That is a different design problem than "make the model smarter."

Imagine you hire someone sharp on Monday. You hand them a company credit card with no limit, a laptop with every port open, and no written rule about what they may spend or send. Tuesday the bill arrives. Wednesday you discover the laptop has been talking to a server you have never heard of. The person might be brilliant. You built a room with no walls and called it trust.

Vibe coding — describing software in natural language and letting AI generate it — is not going away. The mistake is treating speed as a substitute for shape. Security is not a pre-launch checkbox. It is the architecture you commit to before the first user touches production.

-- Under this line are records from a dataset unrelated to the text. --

Relaxed surfaces of RuIr3Ge4Na4 (P-42m)

Miller indices refer to the conventional cell with roughly a = 5.8 Å, c = 6.9 Å. A slab's termination, or an adsorbate's site, needn't be the most stable one. Unless it was free, the lattice is the bulk crystal's, which may come from another functional.

A (001) slab (8 Ge, 6 Ir, 8 Na and 2 Ru atoms), relaxed in RPBE:
24
Lattice="5.9267 0 0 0 5.9267 0 0 0 26.7511" pbc="T T F"
Na 1.499 1.499 7.474
Na 4.428 4.428 7.474
Ge 4.46 1.467 8.458
Ge 1.467 4.46 8.458
Ru 0 0 9.821
Ir 2.963 0 9.825
Ir 0 2.963 9.825
Ir 2.963 2.963 9.828
Ge 1.465 1.465 11.193
Ge 4.462 4.462 11.193
Na 4.431 1.496 12.258
Na 1.496 4.431 12.258
Na 1.496 1.496 14.493
Na 4.431 4.431 14.493
Ge 4.462 1.465 15.558
Ge 1.465 4.462 15.558
Ru 0 0 16.93
Ir 2.963 0 16.926
Ir 0 2.963 16.926
Ir 2.963 2.963 16.923
Ge 1.467 1.467 18.293
Ge 4.46 4.46 18.293
Na 4.428 1.499 19.277
Na 1.499 4.428 19.277

A (001) slab with H added as an adsorbate (8 Ge, 1 H, 6 Ir, 8 Na and 2 Ru atoms), relaxed in RPBE with the first 16 atoms held:
25
Lattice="5.9267 0 0 0 5.9267 0 0 0 26.7511" pbc="T T F"
Na 1.499 1.499 6.224
Na 4.428 4.428 6.224
Ge 4.46 1.467 7.208
Ge 1.467 4.46 7.208
Ru 0 0 8.571
Ir 2.963 0 8.575
Ir 0 2.963 8.575
Ir 2.963 2.963 8.578
Ge 1.465 1.465 9.943
Ge 4.462 4.462 9.943
Na 4.431 1.496 11.008
Na 1.496 4.431 11.008
Na 1.496 1.496 13.243
Na 4.431 4.431 13.243
Ge 4.462 1.465 14.308
Ge 1.465 4.462 14.308
Ru 0.043 0.043 15.665
Ir 2.922 0.042 15.667
Ir 0.042 2.922 15.667
Ir 2.921 2.921 15.661
Ge 4.461 4.461 16.822
Ge 1.463 1.463 17.134
Na 4.428 1.503 17.983
Na 1.503 4.428 17.983
H 4.366 4.366 18.47

A (001) slab with H added as an adsorbate (8 Ge, 1 H, 6 Ir, 8 Na and 2 Ru atoms), relaxed in RPBE with the first 16 atoms held:
25
Lattice="5.9267 0 0 0 5.9267 0 0 0 26.7511" pbc="T T F"
Na 1.499 1.499 6.224
Na 4.428 4.428 6.224
Ge 4.46 1.467 7.208
Ge 1.467 4.46 7.208
Ru 0 0 8.571
Ir 2.963 0 8.575
Ir 0 2.963 8.575
Ir 2.963 2.963 8.578
Ge 1.465 1.465 9.943
Ge 4.462 4.462 9.943
Na 4.431 1.496 11.008
Na 1.496 4.431 11.008
Na 1.496 1.496 13.243
Na 4.431 4.431 13.243
Ge 4.462 1.465 14.308
Ge 1.465 4.462 14.308
Ir 2.963 2.963 15.59
Ru 0 0 15.743
Ir 2.963 0 15.667
Ir 0 2.963 15.667
Ge 1.52 1.52 17.042
Ge 4.406 4.406 17.042
H 0 0 17.346
Na 4.369 1.558 18.043
Na 1.558 4.369 18.043

A (001) slab with CO added as an adsorbate (1 C, 8 Ge, 6 Ir, 8 Na, 1 O and 2 Ru atoms), relaxed in RPBE with the first 16 atoms held:
26
Lattice="5.9267 0 0 0 5.9267 0 0 0 26.7511" pbc="T T F"
Na 1.499 1.499 6.224
Na 4.428 4.428 6.224
Ge 4.46 1.467 7.208
Ge 1.467 4.46 7.208
Ru 0 0 8.571
Ir 2.963 0 8.575
Ir 0 2.963 8.575
Ir 2.963 2.963 8.578
Ge 1.465 1.465 9.943
Ge 4.462 4.462 9.943
Na 4.431 1.496 11.008
Na 1.496 4.431 11.008
Na 1.496 1.496 13.243
Na 4.431 4.431 13.243
Ge 4.462 1.465 14.308
Ge 1.465 4.462 14.308
Ru 0 0.001 15.673
Ir 0 2.961 15.666
Ir 2.966 2.965 15.662
Ir 2.966 5.925 15.666
Ge 1.473 1.469 17.011
Ge 4.46 4.455 17.014
Na 1.498 4.432 18.016
Na 4.444 1.487 18.058
C 3.39 2.378 20.286
O 2.84 2.909 21.143

A (001) slab with CO added as an adsorbate (1 C, 8 Ge, 6 Ir, 8 Na, 1 O and 2 Ru atoms), relaxed in RPBE with the first 16 atoms held:
26
Lattice="5.9267 0 0 0 5.9267 0 0 0 26.7511" pbc="T T F"
Na 1.499 1.499 6.224
Na 4.428 4.428 6.224
Ge 4.46 1.467 7.208
Ge 1.467 4.46 7.208
Ru 0 0 8.571
Ir 2.963 0 8.575
Ir 0 2.963 8.575
Ir 2.963 2.963 8.578
Ge 1.465 1.465 9.943
Ge 4.462 4.462 9.943
Na 4.431 1.496 11.008
Na 1.496 4.431 11.008
Na 1.496 1.496 13.243
Na 4.431 4.431 13.243
Ge 4.462 1.465 14.308
Ge 1.465 4.462 14.308
Ir 2.964 0.001 15.669
Ru 5.925 0 15.672
Ir 2.964 2.961 15.667
Ir 5.926 2.963 15.66
Ge 1.461 1.47 17.009
Ge 4.462 4.454 17.009
Na 1.501 4.436 18.017
Na 4.425 1.489 18.062
C 5.543 2.656 20.154
O 0.232 3.296 20.888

What containment actually looks like

The fix is not one trick. It is nine habits working as a pipeline — input checked before execution, budget checked before spend, state snapshotted before long runs, compute isolated so a compromised agent cannot reach the host database, network egress filtered so exfiltration hits a wall, secrets fetched at runtime from a vault instead of embedded in JavaScript bundles, every action logged so postmortems are possible, and an orchestrator that refuses to deploy when a layer is missing.

Firecracker microVMs — tiny virtual machines with their own kernel — are the compute answer: read-only filesystem, hard memory caps, boot in tens of milliseconds. A trapped agent stays trapped.

Egress allowlists block the classic escape: ship stolen keys to an attacker-controlled server. Deny by default. Block internal and metadata IPs.

Budget gates — often a Redis-backed check before any paid API call — act like a credit limit with per-minute, per-hour, and cumulative caps. The agent asks permission to spend before it spends.

Turn limits and timeouts kill the infinite loop: "write an essay, analyse it, repeat forever" until your wallet and your CPU are empty.

Two-layer input defense — pattern matching for obvious injection plus a lightweight model judge for semantic attacks — keeps latency under a few hundred milliseconds while catching most garbage before it reaches the agent core.

Checkpoints treat agent state like a save point in a game: snapshot what it knew, what it was doing, hash it, roll back when corruption hits.

None of this makes agents boring. It makes failures boring — contained, observable, reversible. Moltbook's stack had the opposite property: any single bug could become a system breach because the layers were not there to catch each other.

What this will not cover

This is not a deployment guide for Firecracker or Vault. It is the argument underneath those tools: autonomy without isolation looks impressive on a dashboard and catastrophic in a postmortem. The next Moltbook already exists somewhere — built fast, launched loud, reviewed never.

The model was never the vulnerability. The permission boundary was.

Worth sitting with.

PS: The Supabase public key in client code was never the scandal. The scandal was launching without Row Level Security and calling it the future. Open three agent demos this week and ask one question: if this model did exactly what a malicious prompt asked, what could it touch? The honest answer is your architecture — not your model pick.

Findings referenced in this piece are from Wiz's security review of Moltbook (January 2026).